Answer these from the forum thread about a lazy filter in Polars:
(a) Which API does the asker want to use to get the result?
(b) Which expression does Answer 1 say to use?
(c) What shape is given on the last line of the thread?

== Extract to read

Lazy filter depending on the previous line (Polars Python)

Question

I'm using Python Polars and I have a table like this :

Column1	Column2
id1	1
id1	1
id1	2
id1	1
id1	1
id1	2
id1	3

I would like, using Polars Lazy API, to have the result when column2 previous element is different from the actual column2 element. So the result would look like this after the operation :

Column1	Column2
id1	1
id1	2
id1	1
id1	2
id1	3

Thanks !

score 1 · Answer 1 · answered Feb 25 '22 at 13:58

Use the shift expression.

import polars as pl

df = pl.DataFrame(
    {"Column1": ["id1"] * 7, "Column2": [1, 1, 2, 1, 1, 2, 3]}).lazy()

df.filter(pl.col("Column2") != pl.col("Column2").shift(periods=1)).collect()

shape: (5, 2)

====
== Data for review

Be 6.728 14.757 6.553
O 2.836 12.342 8.129
O 6.723 5.423 8.209
O 4.061 5.628 8.163
O 8.052 7.73 8.209
O 2.679 7.797 8.204
O 5.399 7.791 8.207
O 9.261 9.98 8.16
O 4.044 10.079 8.203
O 6.705 10.099 8.202
O 5.416 12.427 8.205
O 8.097 12.422 8.206
O 6.731 14.755 8.209
O 8.065 17.096 8.207
Co 4.013 3.895 8.669
Be 5.374 10.87 8.74

A periodic cell (Be51CoO52, charge +3), relaxed in r2SCAN:
104
Lattice="6.7271 6.991 0 -2.6908 9.3213 0 4.0363 2.3303 8.741" pbc="T T T"
Be -0.001 6.207 0.021
Be 2.691 6.233 0.018
Be 1.323 8.546 0.022
Be 2.689 10.889 0.011
Be 1.357 13.197 0.013
Be 4.018 13.199 0.011
Be 1.452 3.97 0.067
Be 5.362 6.084 0.066
Be -1.338 8.407 0.071
Be 3.905 8.598 0.071
Be 0.121 10.926 0.066
Be 5.272 10.96 0.07
O 6.718 8.55 1.557
O 1.348 3.894 1.661
O 4.03 3.886 1.679
O -0.005 6.216 1.656
O 2.686 6.222 1.656
O 5.374 6.208 1.66
O -1.351 8.536 1.661
O 1.336 8.549 1.657
O 4.019 8.552 1.661
O 0.003 10.881 1.66
O 2.689 10.876 1.653
O 5.367 10.886 1.662
O 4.031 13.21 1.653
Be 2.673 3.102 2.19
Be 1.337 5.464 2.209
Be 4.015 5.459 2.181
Be 5.319 7.745 2.203
Be 0.009 7.76 2.215
Be 2.665 7.771 2.212
Be -1.3 10.065 2.2
Be 1.357 10.088 2.209
Be 4.022 10.106 2.221
Be 6.716 10.167 2.204
Be 2.711 12.416 2.168
Be 5.379 12.451 2.213
Be 4.035 14.749 2.219
O 1.337 5.443 3.841
O -0.004 7.771 3.846
O 2.685 7.768 3.844
O 5.382 7.773 3.817
O 8.062 7.776 3.817
O 1.341 10.098 3.842
O 4.027 10.102 3.845
O 6.721 10.096 3.818
O 5.375 12.432 3.844
O 4.031 14.759 3.843
O 2.691 3.115 3.853
O 4.029 5.436 3.854
O 2.682 12.434 3.851
Be 4.035 3.887 4.038
Be 1.324 3.901 4.363
Be 2.665 6.228 4.37
Be 5.397 6.224 4.363
Be 1.338 8.543 4.38
Be 6.722 8.55 4.368
Be 4.027 8.55 4.373
Be -0.001 10.859 4.361
Be 2.682 10.86 4.369
Be 5.367 10.88 4.374
Be 4.048 13.215 4.369
Be 6.717 13.213 4.381
Be 5.38 15.533 4.372
O 2.68 6.222 6.022
O 5.383 6.225 6.014
O 4.034 8.543 6.023
O 9.406 8.539 6.013
O 1.339 8.551 6.032
O 6.724 8.551 6.016
O 2.682 10.873 6.022
O 5.373 10.877 6.025
O 8.056 10.881 6.015
O 4.036 13.213 6.023
O 6.724 13.21 6.033
O 5.375 15.539 6.025
O 4.025 3.889 6.47
Be 4.032 5.548 6.484
Be 2.68 7.789 6.543
Be 5.383 7.789 6.539
Be 8.053 7.757 6.542
Be 9.317 10.048 6.481
Be 1.336 10.09 6.544
Be 4.039 10.087 6.541
Be 6.702 10.099 6.542
Be 2.772 12.382 6.485
Be 5.394 12.428 6.543
Be 8.058 12.439 6.544
Be 4.042 14.769 6.541
Be 6.722 14.763 6.551
O 6.719 5.437 8.223
O 4.04 5.596 8.2
O 2.685 7.78 8.212
O 5.38 7.777 8.208
O 8.057 7.765 8.216
O 9.282 10.019 8.197
O 4.028 10.096 8.209
O 6.709 10.099 8.209
O 2.801 12.368 8.202

Relaxed structures from a DFT study of a C dangling bond (backed by three Si) near the interface of Al2O3 on 4H-SiC(0001)

They can include metastable forms and reference structures, such as a clean host or a free molecule. Learned potentials proposed many of the starting structures, and made any amorphous part.

A reaction's end (Al50C75H5O81Si75, charge +1), relaxed in HSE06:
286
Lattice="11.0974 0 0 -0.4268 11.0892 0 0.2194 0.2714 24.2736" pbc="T T T"
C 8.185 0.833 0.141
C 10.358 3.147 0.215
C 7.342 3.801 0.187
C 4.316 4.5 0.174
C 6.492 6.736 0.171
C 0.474 8.288 0.151
C 0.066 0.15 0.284
C 1.323 5.32 0.339
C 3.522 7.632 0.34
C 8.697 8.972 0.254
C 5.592 9.763 0.342
C 2.606 10.568 0.321
C 5.208 1.584 0.366
C 2.241 2.404 0.373
C 9.49 6.045 0.399
Si 8.639 2.583 0.785
Si 4.778 6.25 0.784
Si 1.741 7.098 0.828
Si 6.946 8.457 0.792
Si 0.483 1.901 0.88
Si 5.641 3.345 0.863
Si 7.759 5.514 0.872
Si 0.885 9.976 0.893
Si 9.023 10.739 0.878
Si 6.541 0.412 0.955
Si 3.512 1.157 1.021
Si 2.66 4.127 0.986
Si 10.739 4.81 1.04
Si 9.949 7.762 0.97
Si 3.897 9.317 1.016
C 8.625 2.587 2.719
C 4.763 6.292 2.709
C 1.788 7.046 2.744
C 6.916 8.51 2.702
C 6.499 0.386 2.809
C 0.513 1.866 2.773
C 5.631 3.342 2.762
C 2.639 4.096 2.835
C 7.753 5.54 2.761
C 9.911 7.772 2.823
C 3.913 9.296 2.848
C 0.935 9.989 2.779
C 9.043 10.728 2.766
C 3.495 1.134 2.854
C 10.746 4.81 2.868
Si 1.774 0.625 3.428
Si 9.893 1.368 3.398
Si 6.924 2.119 3.405
Si 3.934 2.867 3.447
Si 9.024 4.304 3.419
Si 6.044 5.066 3.394
Si 3.069 5.827 3.41
Si 0.093 6.545 3.446
Si 8.185 7.268 3.393
Si 5.205 8.014 3.378
Si 2.203 8.76 3.433
Si 10.322 9.503 3.423
Si 7.345 10.226 3.405
Si 0.934 3.575 3.455
Si 4.362 10.998 3.469
C 1.778 0.616 5.309
C 9.889 1.362 5.293
C 6.906 2.103 5.294
C 3.923 2.846 5.323
C 0.933 3.57 5.327
C 9.029 4.309 5.304
C 6.043 5.062 5.286
C 3.064 5.807 5.301
C 0.084 6.534 5.32
C 8.179 7.271 5.283
C 5.199 8.01 5.276
C 2.206 8.747 5.314
C 10.319 9.497 5.303
C 7.331 10.22 5.29
C 4.347 10.977 5.332
Si 6.485 0.371 5.928
Si 3.486 1.116 5.939
Si 0.5 1.844 5.938
Si 8.605 2.588 5.933
Si 5.633 3.339 5.931
Si 2.639 4.077 5.941
Si 10.742 4.804 5.937
Si 7.751 5.547 5.921
Si 4.77 6.29 5.927
Si 9.888 7.767 5.921
Si 6.9 8.498 5.922
Si 3.919 9.24 5.934
Si 0.927 9.979 5.937
Si 9.036 10.724 5.923
Si 1.784 7.024 5.951
C 6.471 0.358 7.803
C 3.482 1.105 7.812
C 0.501 1.834 7.815
C 8.595 2.579 7.814
C 5.63 3.331 7.812
C 2.635 4.064 7.823
C 10.738 4.794 7.816
C 7.755 5.544 7.8
C 4.765 6.281 7.811
C 1.779 7.007 7.83
C 9.883 7.76 7.794
C 6.891 8.493 7.801
C 3.912 9.234 7.819
C 0.928 9.964 7.811
C 9.03 10.717 7.802
Si 11.172 0.101 8.436
Si 8.166 0.847 8.437
Si 5.196 1.598 8.424
Si 2.21 2.336 8.446
Si 10.306 3.06 8.431
Si 4.346 4.555 8.446
Si 9.459 6.039 8.441
Si 6.476 6.766 8.448
Si 0.49 8.237 8.445
Si 8.597 8.985 8.431
Si 7.332 3.833 8.458
Si 1.345 5.28 8.464
Si 3.486 7.509 8.458
Si 5.621 9.724 8.458
Si 2.628 10.468 8.451
C 8.143 0.829 10.328
C 5.19 1.599 10.292
C 2.212 2.331 10.348
C 10.29 3.033 10.303
C 4.343 4.54 10.341
C 9.468 6.041 10.312
C 6.475 6.754 10.323
C 3.473 7.503 10.349
C 0.488 8.219 10.329
C 8.586 8.981 10.302
C 2.621 10.47 10.348
C 10.745 11.167 10.318
C 7.337 3.839 10.374
C 1.335 5.254 10.37
C 5.611 9.717 10.359
Si 3.496 1.107 10.936
Si 0.49 1.812 10.897
Si 8.581 2.546 10.888
Si 5.633 3.31 10.925
Si 2.638 4.051 10.942
Si 4.776 6.276 10.945
Si 1.76 6.982 10.946
Si 9.865 7.762 10.942
Si 9.016 10.693 10.893
Si 6.429 0.355 10.968
Si 10.691 4.763 10.951
Si 7.787 5.589 11.02
Si 6.887 8.469 10.986
Si 3.904 9.229 10.954
Si 0.921 9.928 10.957
H 0.514 1.771 12.373
H 4.756 6.249 12.433
O 10.539 4.631 12.53
O 9.082 10.729 12.53
O 6.23 0.466 12.616
O 3.627 1.181 12.613
O 8.473 2.446 12.554
O 5.617 3.189 12.599
O 2.791 4.021 12.625
O 7.952 5.748 12.643
O 1.802 6.945 12.59
O 9.734 7.906 12.593
O 6.91 8.326 12.582
O 3.834 9.351 12.592
O 0.899 9.723 12.601
Al 4.042 2.859 13.529
Al 8.076 7.402 13.529
Al 4.273 10.9 13.485
Al 6.901 2.251 13.684
Al 9.359 3.978 13.66
Al 1.96 8.442 13.66
Al 10.11 9.401 13.668
Al 9.561 0.978 13.779
Al 2.549 5.289 13.987
O 10.332 2.531 14.184
O 10.429 11.038 14.459
O 7.953 0.964 14.604
O 5.072 1.8 14.608
O 7.71 3.687 14.56
O 8.656 8.862 14.604
O 2.695 10.038 14.605
O 3.918 4.265 14.747
O 2.829 6.952 14.706
O 0.432 8.713 14.727
O 1.995 1.515 14.946
Al 1.052 10.903 14.871
O 1.25 4.411 14.985
O 9.737 5.114 15.049
Al 0.703 2.657 15.121
O 7.632 6.752 15.223
O 5.115 10.429 15.156
Al 7.95 5.055 15.679
Al 6.673 11.118 15.777
Al 0.1 5.362 15.965
Al 3.78 9.499 16.033
Al 4.7 1.212 16.24
Al 8.129 8.309 16.2
Al 4.397 4.237 16.434
Al 2.783 7.036 16.459
Al 0.32 8.511 16.53
O 0.9 6.783 16.573
O 0.563 10.503 16.629
O 10.969 2.241 16.714
O 6.166 4.259 16.771
O 4.484 7.903 16.762
O 2.244 8.735 16.795
O 6.363 1.287 16.898
O 7.339 9.937 16.89
O 3.984 2.606 17.132
O 9.677 8.401 17.132
O 3.474 10.941 17.107
O 3.201 5.401 17.224
O 8.814 4.929 17.317
Al 0.241 0.753 17.574
O 0.284 4.594 17.624
Al 6.832 2.852 17.681
O 7.259 7.359 17.681
Al 10.004 3.434 17.783
Al 1.893 10.189 17.896
O 8.502 2.483 18.106
Al 5.593 7.69 18.114
Al 8.573 6.356 18.333
Al 1.84 5.023 18.361
O 1.836 0.829 18.451
Al 3.201 1.945 18.573
O 9.63 11.113 18.565
O 0.52 9 18.69
Al 7.074 10.228 18.664
O 5.523 9.36 18.86
Al 9.824 8.996 18.959
O 2.303 3.408 19.152
O 10.561 2.568 19.34
O 2.808 9.481 19.279
Al 9.136 1.342 19.443
O 6.126 3.352 19.35
O 5.215 6.369 19.418
O 9.762 7.144 19.363
O 4.521 1.049 19.525
O 7.306 0.706 19.587
O 1.734 6.335 19.564
O 8.116 9.225 19.616
Al 4.257 10.346 19.583
O 8.028 5.479 19.769
Al 6.383 5.024 19.914
Al 1.602 8.263 19.917
Al 0.959 2.831 20.178
Al 5.924 1.935 20.441
Al 9.407 6.278 20.892
Al 4.246 6.744 20.913
O 10.107 9.548 20.958
O 1.524 1.372 21.073
O 9.594 0.919 21.214
O 0.715 4.234 21.194
O 2.787 7.7 21.231
O 4.359 10.062 21.339
Al 1.605 5.886 21.401
Al 8.414 9.132 21.415
O 3.466 5.275 21.523
O 1.235 9.527 21.506
Al 10.825 11.179 21.484
O 4.482 2.466 21.637
O 0.002 6.973 21.596
O 8.238 7.345 21.727
O 5.595 7.612 21.707
O 7.248 2.255 21.782
O 6.423 5.008 21.765
O 9.282 4.715 21.99
Al 2.985 1.471 22.139
Al 2.856 9.39 22.147
O 7.067 10.173 22.058
Al 8.23 0.813 22.392
Al 5.513 9.251 22.405
Al 7.705 3.891 22.482
Al 6.829 6.652 22.514
Al -0.075 8.606 22.468
Al 4.053 4.011 22.621
Al 10.89 4.281 22.729
O 0.364 0.381 23.149
O 9.316 9.182 23.128
O 2.828 11.04 23.099
O 2.659 2.858 23.192
O 1.242 5.381 23.201
O 3.923 8.55 23.299
H 5.437 1.812 23.547
H 9.755 6.357 23.584
H 5.682 10.578 23.668

A reaction's end (Al50C75H5O81Si75, charge +1), relaxed in HSE06:
286
Lattice="11.0974 0 0 -0.4268 11.0892 0 0.2194 0.2714 24.2736" pbc="T T T"
C 8.193 0.804 0.113
C 5.162 1.35 0.18
C 10.344 3.119 0.196
C 7.333 3.765 0.184
C 4.294 4.471 0.17
C 6.494 6.679 0.197
C 0.46 8.258 0.158
C 5.607 9.628 0.237
C 0.066 0.116 0.274
C 1.306 5.291 0.339
C 3.467 7.586 0.341
C 8.68 8.933 0.259
C 2.607 10.536 0.32
C 2.227 2.388 0.356
C 9.484 6.013 0.399
Si 6.55 0.226 0.829
Si 8.633 2.531 0.778
Si 4.761 6.251 0.781
Si 1.717 7.065 0.846
Si 6.912 8.416 0.809
Si 0.466 1.869 0.865
Si 5.663 3.505 0.906
Si 7.761 5.496 0.883
Si 0.885 9.938 0.889
Si 9.02 10.698 0.863
Si 3.464 1.128 1.014
Si 2.633 4.102 0.99
Si 10.727 4.774 1.035
Si 9.937 7.736 0.969
Si 3.942 9.264 0.973
C 6.489 0.323 2.728
C 8.621 2.546 2.705
C 5.618 3.281 2.734
C 4.753 6.254 2.706
C 6.923 8.454 2.722
C 3.494 1.1 2.836
C 0.508 1.83 2.76
C 2.629 4.061 2.832
C 7.751 5.496 2.767
C 1.771 7.006 2.755
C 9.905 7.732 2.824
C 3.909 9.251 2.825
C 0.929 9.953 2.775
C 9.037 10.689 2.755
C 10.737 4.771 2.864
Si 1.766 0.585 3.418
Si 9.888 1.324 3.386
Si 6.927 2.042 3.362
Si 3.911 2.826 3.439
Si 0.922 3.538 3.45
Si 9.018 4.259 3.418
Si 6.042 5.042 3.39
Si 3.057 5.794 3.41
Si 0.082 6.507 3.449
Si 8.184 7.229 3.403
Si 5.203 7.982 3.374
Si 2.202 8.724 3.421
Si 10.316 9.464 3.417
Si 7.337 10.179 3.384
Si 4.365 10.947 3.435
C 1.775 0.58 5.298
C 9.885 1.324 5.281
C 6.898 2.055 5.26
C 3.918 2.808 5.308
C 0.927 3.532 5.32
C 9.023 4.267 5.299
C 6.036 5.017 5.274
C 3.057 5.769 5.296
C 0.075 6.495 5.32
C 8.177 7.23 5.288
C 5.193 7.97 5.271
C 2.201 8.71 5.304
C 10.313 9.46 5.297
C 7.324 10.184 5.274
C 4.344 10.939 5.307
Si 6.478 0.329 5.913
Si 3.483 1.075 5.925
Si 0.494 1.806 5.929
Si 8.597 2.545 5.918
Si 5.63 3.292 5.915
Si 2.633 4.04 5.933
Si 10.736 4.765 5.933
Si 7.749 5.507 5.916
Si 4.763 6.253 5.92
Si 1.778 6.988 5.943
Si 9.884 7.73 5.921
Si 6.896 8.461 5.915
Si 3.913 9.204 5.922
Si 0.923 9.941 5.928
Si 9.028 10.686 5.913
C 6.465 0.321 7.79
C 3.479 1.069 7.799
C 0.496 1.798 7.806
C 8.587 2.541 7.8
C 5.628 3.292 7.795
C 2.631 4.026 7.812
C 10.732 4.757 7.81
C 7.75 5.507 7.792
C 4.763 6.244 7.801
C 1.774 6.971 7.82
C 9.88 7.727 7.792
C 6.887 8.459 7.794
C 3.906 9.199 7.808
C 0.924 9.929 7.804
C 9.023 10.682 7.793
Si 8.158 0.811 8.43
Si 5.192 1.561 8.415
Si 2.206 2.298 8.437
Si 10.298 3.023 8.423
Si 7.329 3.798 8.447
Si 4.343 4.518 8.432
Si 9.454 6.006 8.434
Si 6.474 6.731 8.441
Si 3.481 7.473 8.446
Si 0.488 8.201 8.44
Si 8.592 8.953 8.426
Si 5.614 9.687 8.45
Si 2.625 10.435 8.443
Si 10.739 11.154 8.427
Si 1.341 5.245 8.453
C 8.132 0.798 10.322
C 5.187 1.568 10.282
C 2.209 2.297 10.341
C 10.282 3 10.296
C 4.341 4.505 10.323
C 9.466 6.014 10.303
C 6.474 6.722 10.317
C 3.467 7.463 10.337
C 0.49 8.182 10.326
C 8.583 8.953 10.297
C 2.621 10.441 10.341
C 10.74 11.134 10.306
C 7.335 3.812 10.36
C 1.333 5.219 10.355
C 5.6 9.678 10.35
Si 3.497 1.079 10.939
Si 0.485 1.78 10.888
Si 8.571 2.517 10.885
Si 5.633 3.281 10.91
Si 2.636 4.018 10.93
Si 10.69 4.734 10.935
Si 4.774 6.239 10.931
Si 1.759 6.939 10.944
Si 9.864 7.736 10.939
Si 3.892 9.186 10.941
Si 0.918 9.897 10.941
Si 9.01 10.668 10.888
Si 6.417 0.316 10.966
Si 7.789 5.56 11.016
Si 6.883 8.438 10.979
H 0.507 1.739 12.363
H 4.749 6.211 12.42
O 8.458 2.438 12.549
O 10.551 4.628 12.514
O 9.08 10.725 12.523
O 6.196 0.391 12.603
O 3.635 1.162 12.617
O 5.62 3.183 12.58
O 2.792 4.011 12.609
O 7.972 5.727 12.639
O 1.822 6.889 12.597
O 9.741 7.896 12.589
O 6.91 8.301 12.575
O 3.788 9.283 12.587
O 0.901 9.696 12.582
Al 4.042 2.882 13.529
Al 8.093 7.406 13.527
Al 4.25 10.845 13.462
Al 1.991 8.451 13.646
Al 6.897 2.3 13.715
Al 9.359 4.016 13.651
Al 10.133 9.411 13.66
Al 9.562 1 13.756
Al 2.547 5.351 13.935
O 10.33 2.559 14.161
O 10.451 11.065 14.424
O 7.953 0.988 14.591
O 5.122 1.895 14.62
O 7.722 3.72 14.561
O 8.674 8.877 14.593
O 2.708 10.079 14.586
O 3.922 4.324 14.718
O 2.852 7.011 14.698
O 0.453 8.735 14.721
O 2.01 1.571 14.911
O 1.257 4.463 14.947
Al 1.069 10.954 14.86
O 9.745 5.152 15.036
Al 0.709 2.708 15.085
O 5.113 10.467 15.142
O 7.633 6.778 15.217
Al 7.953 5.088 15.683
Al 6.674 11.148 15.766
Al 0.118 5.409 15.942
Al 3.786 9.548 16.039
Al 4.719 1.268 16.224
Al 8.137 8.34 16.192
Al 4.412 4.288 16.404
Al 2.802 7.084 16.453
Al 0.336 8.553 16.527
O 0.921 6.825 16.565
O 0.577 10.559 16.612
O 10.977 2.285 16.679
O 6.186 4.302 16.754
O 4.497 7.956 16.777
O 2.258 8.786 16.794
O 6.378 1.321 16.895
O 7.339 9.968 16.879
O 4.005 2.661 17.119
O 9.688 8.439 17.12
O 3.465 11.011 17.073
O 3.222 5.448 17.215
O 8.835 4.977 17.307
Al 0.248 0.809 17.557
O 0.307 4.628 17.591
Al 6.841 2.895 17.676
O 7.265 7.392 17.678
Al 10.021 3.481 17.753
Al 1.907 10.257 17.883
O 8.515 2.537 18.087
Al 5.608 7.75 18.134
Al 1.852 5.065 18.345
Al 8.585 6.395 18.33
O 1.842 0.894 18.437
O 9.639 11.16 18.544
Al 3.225 1.991 18.555
O 0.529 9.049 18.669
Al 7.082 10.285 18.655
Al 9.832 9.035 18.944
O 5.529 9.422 18.871
O 2.327 3.452 19.146
O 10.588 2.608 19.297
O 6.134 3.41 19.348
O 2.812 9.575 19.277
Al 9.156 1.397 19.42
O 9.772 7.188 19.358
O 4.54 1.096 19.521
O 5.252 6.452 19.47
O 7.324 0.772 19.568
O 1.7 6.364 19.551
O 8.126 9.266 19.587
Al 4.277 10.39 19.639
O 8.052 5.502 19.764
Al 6.397 5.084 19.921
Al 1.623 8.318 19.887
Al 0.977 2.853 20.152
Al 5.942 1.982 20.428
Al 9.418 6.315 20.888
Al 4.309 6.845 20.987
O 10.1 9.589 20.954
O 1.526 1.391 21.065
O 2.825 7.762 21.143
O 9.628 1.005 21.191
O 0.728 4.247 21.181
Al 1.601 5.914 21.375
Al 8.405 9.171 21.393
O 4.37 10.136 21.394
O 3.48 5.356 21.549
O 1.235 9.527 21.498
Al 10.823 11.209 21.467
O 4.477 2.503 21.636
O -0.003 6.981 21.609
O 8.238 7.38 21.701
O 7.251 2.311 21.782
O 6.431 5.083 21.772
O 5.615 7.765 21.797
O 9.289 4.741 21.991
O 7.121 10.289 21.988
Al 2.985 1.475 22.124
Al 2.862 9.391 22.14
Al 8.258 0.855 22.36
Al 7.71 3.946 22.459
Al 6.83 6.741 22.525
Al -0.081 8.625 22.469
Al 4.016 4.035 22.594
Al 5.573 9.466 22.561
Al 10.896 4.279 22.712
O 0.346 0.339 23.14
O 9.301 9.157 23.128
O 2.792 11.045 23.106
O 2.642 2.861 23.181
O 1.24 5.371 23.197
O 3.773 8.452 23.3
H 5.131 1.081 23.53
H 9.744 6.332 23.584
H 5.797 2.459 23.861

====

## Reply to the task
(a) The asker wants to use the Polars Lazy API.
(b) It says to use the shift expression.
(c) The shape given is (5, 2).